Monday, October 4, 2010

Entity Attribute Value model for flexible normalised data capture


I am reproducing a long winded thesis I wrote on StackOverflow about the appropriate data schemata to facilitate OLAP. I wrote it because OLAP vendors are plain lazy to provide hooks to allow flexible and fast cube generation. OLAP at its current status is useless for engineers and good only for mesmerizing managers and their secretaries with imprecise and out-of-phase information. OLAP software writers seem to be so excited about their multi-dimensional Entity-Relationship schema designing skills, but never thought it necessary to optimise the flexibility and response of their cube building processes. Their response has always been, "Duh, it's OLAP, it takes time to build a cube.
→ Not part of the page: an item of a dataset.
With r2SCAN+rVV10, we obtain for a Ta (110) coating on MoO2 (100) (remark: this method failed its lab check) a work of separation W_sep of 3.10 J m-2, a work of adhesion (lesser of the work of separation and twice the metal surface energy) of 3.10 J m-2 and an equilibrium wetting angle θeq of 85 degrees. With r2SCAN+rVV10, we obtain for an Ag (001) coating on BaF2 (111) (remark: this method failed a lab check: a work of adhesion's change between two substrates) a work of separation W_sep of 0.44 J m-2, a work of adhesion (lesser of the work of separation and twice the metal surface energy) of 0.44 J m-2 and an equilibrium wetting angle θeq of 131 degrees.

OLAP is not meant to be real-time."

Here goes ...
As a generalisation, for multiple dimensional analysis to be effective you need two levels data modelling.
  • A substrate detail capture
  • An abstract cube
The answer is indeed EAV as the substrate detail capture. People can afford to be lazy and skip the detail substrate design. Every data mining tool I had been forced (by management) to evaluate has been inadequate because the inability to perform time-profiling.
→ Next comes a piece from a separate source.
Computed values

Q: What does r2SCAN+D3(BJ) give for AuCuSn₂ (P312, trigonal)?
A: The density of states within about 0.4 eV of the Fermi energy is 0.326 states/eV per atom.

Q: What does DFT-PBEsol give for HfTiN2 (P4/mmm) (under +2% of biaxial strain in the (001) plane)?
A: The cell length a is 3.158 Å and the cell length c is 4.328 Å.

Ultimately, it required us to write our own data-mining application - because the amount of kludge to make the software work, albeit ineffectively, equals to the amount of effort it takes to create one that works effectively. And even works extra-ordinarily spectacularly when we fed slices of the abstract cube into SAS/Insight. While the vendors' software took an hour to build the cube, and sometimes 24 hours, we needed our cubes to be built within 5 minutes and frequently within 15 seconds - due to effective substrate data modelling to enable efficient slicing of data to build the cube.
In industrial practice, we might need to flexibly move and range the time window of an analysis to match conditions that occured 6 months ago. Or that, we need to review the performance of processes for the last financial year.
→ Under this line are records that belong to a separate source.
Calculated properties

Q: What does DFT-r2SCAN give for LaCu₅Si (lanthanum copper silicide) in P-1?
A: The ρ is 7.30 g cm⁻³, the energy above the convex hull of competing phases is 26 meV per atom, the cohesive energy (E_coh) is 4.28 eV/atom and the density of states at the Fermi level is 0.32 per eV per atom.

Task: estimate the r2SCAN+rVV10 result for Nb₂Fe₃Ge (niobium iron germanide) in P6₃/mmc.
Answer: ρ 8.59 g cm⁻³, energy above the convex hull of competing phases 12 meV per atom, cohesive energy (E_coh) 5.65 eV/atom and density of states at the Fermi level 0.84 per eV per atom

Task: estimate the DFT-r2SCAN result for Al₂Ge (aluminum germanide) in P2₁/m.
Answer: ρ 3.66 g cm⁻³, energy above the convex hull of competing phases 124 meV per atom, cohesive energy (E_coh) 3.56 eV/atom and density of states at the Fermi level 0.26 per eV per atom

Q: What does DFT-r2SCAN give for La5Cu4GaAl15 in P1?
A: The ρ is 4.77 g cm⁻³, the energy above the convex hull of competing phases is -6 meV per atom, the cohesive energy (E_coh) is 4.19 eV/atom and the density of states at the Fermi level is 0.20 per eV per atom.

We need to have correct time-phase correlation. Let's say a church has a per night statistic for a particular evangelistic rally as number of people "saved", number of "rededications", number of "contribution$", total contribution$, number of attendance - over 10 nights of the rally.
Then the church has statistics for number of tracts distributed by volunteer and the location each volunteer was assigned, the radio and tv advertisements and google ads placed. So the church statistician would need to collect info from each convert and $contributor - location of residence, when and where a tract was received, when and where an advertisement was encountered. And if they could collect such information from everyone who attended and who told them about it and when and where those who told them about the rally received a tract or encountered an advertisement. With such info at hand, the statistician would then be able a more truthfully matched multi-dimensional cube to let church leaders decide how to effectively organise their future pre-rally out-reach.
Data model optimization may not be possible for churches but for it is very possible for a factory full of equipment, robots, and trained operators. It is extraordinarily helpful to get phase-correlated data to treat an epidemic.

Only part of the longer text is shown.